Bloomsbury, £16.99 stg
'Kitchen Confidential' is a highly entertaining romp through the murky netherworld of restaurant kitchens in New York. But don't think that the same thing doesn't happen here in Ireland, albeit on a smaller scale. Be prepared to be amused, fascinated – and disgusted.
Currently working as the executive chef at the New York restaurant Brasserie Les Halles, Anthony Bourdain had already written two novels before he ventured to write about the non-fiction (although sometimes you'd wonder) world behind the restaurant swing-doors. His breathless, often hyperactive writing style (lots of italics) is a good reflection of the sometimes not-very-well controlled hysteria that exists in a busy kitchen. Having been in the business for twenty-five years, Bourdain is well placed to give an overview of the dirty business that is food preparation.

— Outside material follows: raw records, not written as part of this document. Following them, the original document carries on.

Si0.5Ge0.5(100)-2×1 with one H saturating the dangling bond of each dimer atom, etch step (*Ge)(*GeH)(*Si)Si(OH) + H2O(g) → (*GeH)(*Si)Si(OH)2 + *GeH (H2O breaking the Si-Ge back bond), at the Si that starts bonded to O at 1.66, Si at 2.36, Ge at 2.40 and Ge at 2.47 Å, whose 2.40 Å bond breaks, 1.22 nm² cell | r2SCAN+rVV10 (remark: this method missed its lab check on barriers; one random arrangement of the alloy) | activation energy from the adsorbed state 1.47 eV | relative TS energy (separated reactants = 0) 0.95 eV | backward barrier 1.17 eV
methylated a-SiO2 representing SiOCH, with surface densities of 2.8 nm⁻² for Si-CH3 and 1.4 nm⁻² for OH, reaction O-H* + RuCp2 → O-Ru(C5H5)* + CpH (RuCp2 = bis(cyclopentadienyl)ruthenium), 1.45 nm² cell | r2SCAN+rVV10 (remark: this method missed its lab check on barriers; a lower path may exist; one patch of a glass that a learned potential made; the slab may have a lower form) | activation barrier from the adsorbed state 2.11 eV | E_TS − E(separated reactants) 1.35 eV
amorphous HfO2 with 6.7 OH per nm², reaction O-H* + SiPh(OMe)3 → O-SiPh(OMe)2* + MeOH (SiPh(OMe)3 = trimethoxy(phenyl)silane), 1.19 nm² cell | optB88-vdW//r2SCAN+rVV10 (remark: r2SCAN+rVV10 missed its lab check on barriers; includes a surface proton's move; one patch of a glass that a learned potential made; the saddle covers only part of the step) | activation barrier from the adsorbed state 0.68 eV
clean Si(001)-2×1, strained by −3.0% in its plane, reaction SiH4(g) → SiH3* + H* (dissociative adsorption) at the two atoms of one dimer (bare Si and bare Si), 2.22 nm² cell | RPBE//r2SCAN+rVV10 (remark: r2SCAN+rVV10 missed its lab check on barriers) | activation energy from the adsorbed state 0.35 eV | saddle-point energy relative to the separated reactants 0.37 eV | reverse activation barrier E_a(rev) 1.96 eV
amorphous Al2O3 with 7.2 OH per nm², reaction C3H9Si* + H2 → C3H10Si + H* at a full inhibitor layer of (diethylamino)trimethylsilane (bound by SiMe3(NEt2) + H* → SiC3H9* + C4H11N; 2.7 per nm²), 1.11 nm² cell | HSE06-D3(BJ)//r2SCAN+rVV10 (remark: r2SCAN+rVV10 missed its lab check on layers' densities and losses; one patch of a glass that a learned potential made; the slab has a lower form) | activation barrier from the adsorbed state 2.16 eV | E_TS − E(separated reactants) 2.08 eV | reaction energy before product desorption, relative to the separated reactants 0.98 eV | energy of the separated products relative to the separated reactants 1.39 eV | gaseous product desorption energy 0.40 eV
clean Cu(111), reaction toluidine → C7H8N* + H* (by C-H scission; toluidine = p-toluidine), 0.88 nm² cell | r2SCAN+rVV10 (remark: this method missed its lab check on barriers) | activation barrier from the adsorbed state 1.32 eV | E_TS − E(separated reactants) -0.01 eV
bare TiN(100) slab, reaction RuCp2 → C10H9Ru* + H* (by C-H scission, on the surface's metal atoms; RuCp2 = bis(cyclopentadienyl)ruthenium), 1.16 nm² cell | r2SCAN+rVV10 (remark: this method missed its lab check on barriers) | activation barrier from the adsorbed state 1.51 eV | E_TS − E(separated reactants) 0.74 eV
Ge(100)-(2×1), with one H on each dimer atom, etch step (*Ge)2(*GeH)GeH + HCl(g) → (*Ge)2(*GeH)GeCl + H2(g) (HCl replacing H), 1.28 nm² cell | RPBE//r2SCAN+rVV10 (remark: r2SCAN+rVV10 missed its lab check on barriers) | activation energy from the adsorbed state 1.26 eV | relative TS energy (separated reactants = 0) 1.40 eV | reverse activation energy relative to the adsorbed products 1.93 eV | maximum energy increase from any state to any later state along the reaction path, counting desorption 1.40 eV
β-Si3N4(10-10) with 4.5 NH2 and 4.5 NH per nm², reaction NH2* + H2S → SH* + NH3 (surface group's replacement), 1.32 nm² cell | ωB97M-V//r2SCAN+rVV10 with a CCSD(T) cluster correction (remark: not checked against measurements) | activation barrier relative to an intermediate 0.94 eV | saddle-point energy relative to the separated reactants 0.61 eV | reverse activation energy from the adsorbed products 0.70 eV | energetic span δE, max(E_j − E_i) with state j after state i, desorption included 0.99 eV
amorphous Si2N2O (1.7 NH2/nm², 3.4 OH/nm², 3.4 NH/nm²), reaction N-H* + Si3H8 → N-SiH(SiH3)2* + H2, 1.18 nm² cell | r2SCAN+rVV10 (remark: this method missed its lab check on barriers; its edge-sharing tetrahedra may be unusually reactive; one patch of a glass that a learned potential made; the slab has a lower form) | activation barrier from the adsorbed state 1.65 eV | E_TS − E(separated reactants) 1.07 eV
4H-SiC(000-1) with H on all other sites, reaction C2H2(g) → C2H2* (addition to dangling bonds; one C atom bonds to the bare site) at a bare C atom, a neighbouring C bears H, 0.98 nm² cell | r2SCAN+rVV10 (remark: this method missed its lab check on barriers) | activation energy from the adsorbed state 0.19 eV | saddle-point energy relative to the separated reactants -0.04 eV | reverse activation barrier E_a(rev) 1.34 eV
clean Co(0001), reaction Mo(MeCp)(CO)2(NO) → C8H6MoNO3* + H* (by C-H scission; Mo(MeCp)(CO)2(NO) = dicarbonyl(methylcyclopentadienyl)(nitrosyl)molybdenum), 0.84 nm² cell | optB88-vdW//r2SCAN+rVV10 (remark: r2SCAN+rVV10 missed its lab check on barriers; other bonds change too) | activation barrier from the adsorbed state 1.24 eV | E_TS − E(separated reactants) -1.72 eV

Falling into a job as a dishwasher one summer, he was sufficiently impressed with what he observed (namely the chef getting to know a newly-wed bride amongst the kitchen rubbish while the wedding reception continued, all unknowing, in the dining room) to study in New York's Culinary Institute of America. Armed with book learning and streetwise savy, Bourdin plunged into a world populated by mobsters, psychos, alcoholics and drug addicts.
That Bourdain managed to come out the other end of what he calls "The Wilderness Years" alive, and (half) sane is testament to his arrogance and awesome stamina. During "The Happy Time" of his career, he and his fellow chefs spent most of their time out of their heads with drugs, alcohol and exhaustion: "we might be tripping out of our heads on blotter acid, sleepless for three days and halfway through a bottle of Stoli, but we were professionals, goddammit!"
Bourdain pairs tales from his career as a chef with an overview of how a restaurant works, careers advice and a crash course in kitchen argot. His kitchen sounds like hell on earth but it is blatantly clear that he revels in the absurd mixture of machismo and madness that surrounds him. Far from being kitchen confidential, this book destroys any illusions the reader may have about the experience of fine dining. Unmissable.